Is 55:10-11 / Mt 6:7-15
If someone were to ask us what God is like, most of us would speak in terms of a very dear Father who loved us so much that He sent His son to die for us. And we’d be right. But if that same person were to listen to our prayers, he might wonder if we were talking to the same God.
Many of us pray as if God had been absent for quite awhile and needed to be brought up to date. Many of us also pray as if God were a miser or a hard-nosed policeman, who doesn’t much like us, who doesn’t really want to forgive us, and who certainly doesn’t want to give us what we need. So, as Jesus says in the gospel, we rattle on, we beg, plead, and implore, and we even resort to bribery: “Lord, if you’ll let me win this game, I’ll go to Mass every day for a month,” and so on. We project our own smallness and neediness on God, we shrink God down to our size, and then we try to manipulate Him! What an illusion and what waste of time!

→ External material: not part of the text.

Computed values

Within HSE06@PBE, a sheet of HfSSe [P3m1] (3 layers) (remark: doubtful: the k-mesh, or the interpolation on it, may be too coarse) is found to have an electron affinity of 4.72 eV. Within DFT (PBE), the trigonal Ge3Sn (10-10) surface [P-3m1] (10.8 Å film, hydrogen-capped) is found to have an electron affinity of 3.99 eV. Within HSE06 hybrid DFT, the trigonal GeS2 (10-10) surface [P3_221] (11.5 Å film) is found to have an electron affinity of 3.83 eV. Within DFT-LDA, a sheet of WMoS4 [Cm] (2 layers) (remark: doubtful) is found to have an electron affinity of 4.21 eV. An atomically thin sheet of rhombohedral GeBiSbTe4 [R3m] (1 layer) was studied in rev-vdW-DF2, where its electron affinity equals 4.36 eV. An atomically thin sheet of PbBi2Te4 was studied in DFT (PBEsol), where its electron affinity equals 4.42 eV. Within DFT (PBE), the rhombohedral AlH3 (11-20) surface [R-3c] (6.6 Å film) is found to have an electron affinity of 3.96 eV. Within PBEsol+D3(BJ), an atomically thin sheet of trigonal Ga2SeS [P-3m1] (1 layer) (remark: doubtful) is found to have an electron affinity of 3.53 eV. An atomically thin sheet of rhombohedral CdCl2 [R-3m] (2 layers) was studied in LAK, where its electron affinity equals 3.81 eV. Within DFT-LDA, an atomically thin sheet of rhombohedral In2SeS [R3m] (2 layers) (remark: doubtful) is found to have an electron affinity of 5.23 eV. Within DFT (PBE), the orthorhombic BiSeCl (0 1 0) surface [Pnma] (4.2 Å film) is found to have an electron affinity of 3.52 eV. Within r2SCAN meta-GGA, the rhombohedral Ga4AlP2As3 (11-20) surface [R3m] (3.9 Å film) is found to have an electron affinity of 3.64 eV.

God already wants what’s best for us, and He’s long since promised to give us what we need — not necessarily what we want, but what we need! Our task in prayer is to trust that basic fact and to open our minds and hearts to God’s way of seeing things. God’s mind doesn’t need changing. Our minds and hearts do. They need to be reshaped into God’s likeness.
So relax in the Lord. Trust His love for you, and let Him reshape your heart. Real contentment will be your reward.